The possible collinear magnetic configurations of the α- and γ-Fe phases have been analyzed using the full-potential linearized augmented plane wave (FLAPW) method and the fixed spin moment (FSM) procedure in order to perform total energy and moment calculations, with which the phase stability could be checked. In the FSM, after the electronic configuration has been self-consistently determined, the resulting energy E is a minimum at the fixed total magnetic moment M per unit cell and volume per atom V. Subsequently, M should be changed through previously chosen steps, in order to get the E( M) curve for a given V. The minima of the curves at a given V represent the true magnetic phases of the system.

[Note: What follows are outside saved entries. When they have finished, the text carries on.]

First-principles data

crystal  symmetry  system  theory  remark  result  observed
orthorhombic Sc$_3$Se$_2$S(100) surface  No. 71  thickness t = 5.6 Å  HSE06  doubtful: it includes the strain energy of another functional's geometry  surface energy 0.88 J/m2  -
monoclinic CaFeO$_2$Cl(100) surface  No. 12  thickness t = 14.1 Å  HSE06  not the ground state  largest spin moment on one atom 4.054 μB  -
Co3Si  P63/mmc  Li substituting for Si, 25% Li  r2SCAN  -  spin polarisation near the Fermi level -59.76 %; largest spin moment on one atom 1.791 μB  -
rhombohedral Ca$_4$IrO$_6$  No. 167  Sb substitutional on Ca (8-fold site), 1 of 16 replaced  PET-OMat-S (machine-learned potential)  -  substitution energy 4.19 eV  -
rhombohedral Sc$_8$AlIn$_3$Se$_4$  No. 166  -  SevenNet-l3i5 (machine-learned potential)  -  bulk modulus 80 GPa  -
tetragonal Ag$_2$ZnGeTe$_4$  No. 121  Bi substitutional on Te, 1 of 16 replaced  PBEsol  -  substitution energy 0.93 eV  -
orthorhombic Pd$_4$NiCuSn$_2$  No. 47  neutral Sn antisite on the Pd site (site 1 of 3), simulation box of 32 atoms  PBEsol  -  density of states within about 0.4 eV of the Fermi level 0.487 states/eV per atom  -
Cd5SSeTe3  Cm  neutral Se interstitial, 30-atom cell  r2SCAN  -  largest shift of a host atom 1.161 Å  -
tetragonal TiAgAl$_2$  No. 119  -  HLE17  -  density of states within about 0.2 eV of the Fermi level 0.891 states/eV per atom; mean Fermi velocity 3.252 10⁵ m/s  -
Zr$_3$C$_2$Sn MAX phase  -  Mo substitutional on Zr (3-fold site), 1 of 18 replaced  MS-PBEl  -  density of states within about 0.4 eV of the Fermi level 0.334 states/eV per atom  -
orthorhombic Mg$_2$Cd$_3$Se$_2$Te$_3$(100) surface  No. 44  thickness t = 8.9 Å  HSE06  doubtful: the cells may differ in a second way, such as a distortion that only some of them made, so their differences needn't come from the stated change  surface energy 0.29 J/m2  -
tetragonal Mg$_5$NiZn$_4$(110) surface  No. 123  thickness t = 4.5 Å  PBEsol  doubtful  density of states within about 0.2 eV of the Fermi level 0.453 states/eV per atom  -
MnP-type VS  -  -  PBEsol  -  volume 13.0 Å³/atom  volume 14.11 Å³/atom (diffraction)
tetragonal PbPdF$_4$  No. 140  neutral native Pd interstitial, relative to the pure elements, supercell of 24 atoms  PBEsol  -  defect formation energy 2.42 eV  -
Mo4InGeC2  P-6m2  (11-20) surface, 6.2 Å film  r2SCAN  -  mean distance to the nearest neighbour 2.208 Å; distance between the film's outermost nuclei 5.012 Å; shortest distance between two atoms 1.990 Å  -
hexagonal HfPtAl  No. 190  -  rVV10  -  density of states within about 0.4 eV of the Fermi level 0.419 states/eV per atom  -
Y8InGa3O2  Pm  -  PBEsol  -  volume 24.0 Å³/atom  -
monoclinic TaW$_3$S$_5$Te$_3$  No. 6  neutral Te vacancy (site 1 of 3), relative to the pure elements, supercell of 24 atoms  LDA  doubtful: it includes the strain energy of another functional's geometry  defect formation energy 2.68 eV  -
211 MAX phase Nb$_2$AlC  -  Y substitutional on Nb, 1 of 16 replaced  mBEEF  -  density of states within about 0.4 eV of the Fermi level 0.353 states/eV per atom  -
tetragonal Hf$_2$Ge  No. 140  Cr substitutional on Hf, 1 of 16 replaced  PBEsol  -  density of states within about 0.4 eV of the Fermi level 0.483 states/eV per atom; spin polarisation near the Fermi level 5.12 %; net spin moment of the cell 0.373 μB; largest spin moment on one atom 0.960 μB  -
m-HfO$_2$(110) surface  -  thickness t = 10.8 Å  LDA  -  electron affinity 2.41 eV  HfO2 (phase not stated): electron affinity 2.7 eV
Cs2BaSn2Te4  C2/m  -  r2SCAN  -  lattice constant a 19.64 Å; lattice constant b 4.566 Å; lattice constant c 9.799 Å  -
Sc2CuSe  P21/m  Te substituting for Se, 1 in 8  PBEsol  doubtful: it relaxed to a cell whose proportions differ from the given one's by over 8%  density of states within about 0.4 eV of the Fermi level 0.724 states/eV per atom  -
tetragonal AlZrTaO$_6$(100) surface  No. 102  thickness t = 9.3 Å  MS0  -  electron affinity 4.33 eV  -
rhombohedral Mg$_2$CdZn$_2$Se$_5$(11-20) surface  No. 160  thickness t = 6.2 Å  HLE16  -  electron affinity 4.11 eV  -
orthorhombic MgPd$_2$(001) surface  No. 62  thickness t = 4.1 Å  PET-OMat-S (machine-learned potential)  -  surface energy 1.28 J/m2  -
monoclinic SrCa$_5$O$_6$(010) surface  No. 12  thickness t = 15.4 Å  PBEsol  -  electron affinity 1.39 eV  -
tetragonal Cs$_2$PtH$_4$(100) surface  No. 136  thickness t = 15.2 Å  TPSS  -  electron affinity 0.96 eV  -
GeSiC2  Ama2  (100) surface, 7.9 Å film  r2SCAN  -  ionization energy 4.89 eV  -
tetragonal Sc$_5$CoNi$_4$  No. 123  -  HISS  -  computed band gap 0.00 eV  -
Ti3Ni2Si4  C2/m  (001) surface, 13.6 Å film  AM05  -  density of states within about 0.2 eV of the Fermi level 0.608 states/eV per atom  -
InAuZrTe$_3$  -  (010) surface slab, around 8 Å in thickness, indices relative to the ordered structure's axes, outermost In exchanged for Ag  PBEsol  -  mean distance to the nearest neighbour 2.792 Å; height between the outermost atoms 4.263 Å; distance from a replaced site to the nearest atom of the rest of the film 2.764 Å  -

From our calculations, the so-called AF-II antiferromagnetic phase, which requires a four-atom unit cell to exist, is the collinear ground state of γ-Fe, while for α-Fe the well-known ferromagnetic ground state is found. At some volumes, a crossing or degeneration of two or more magnetic phases appears. This may be regarded as an indication of a true non-collinear magnetic ground state of the system that remains to be studied. Nevertheless, experimental work seems to support that a collinear ferromagnetic arrangement is the ground state of the γ-Fe precipitates present in Fe–Cu mechanically alloyed solid solutions.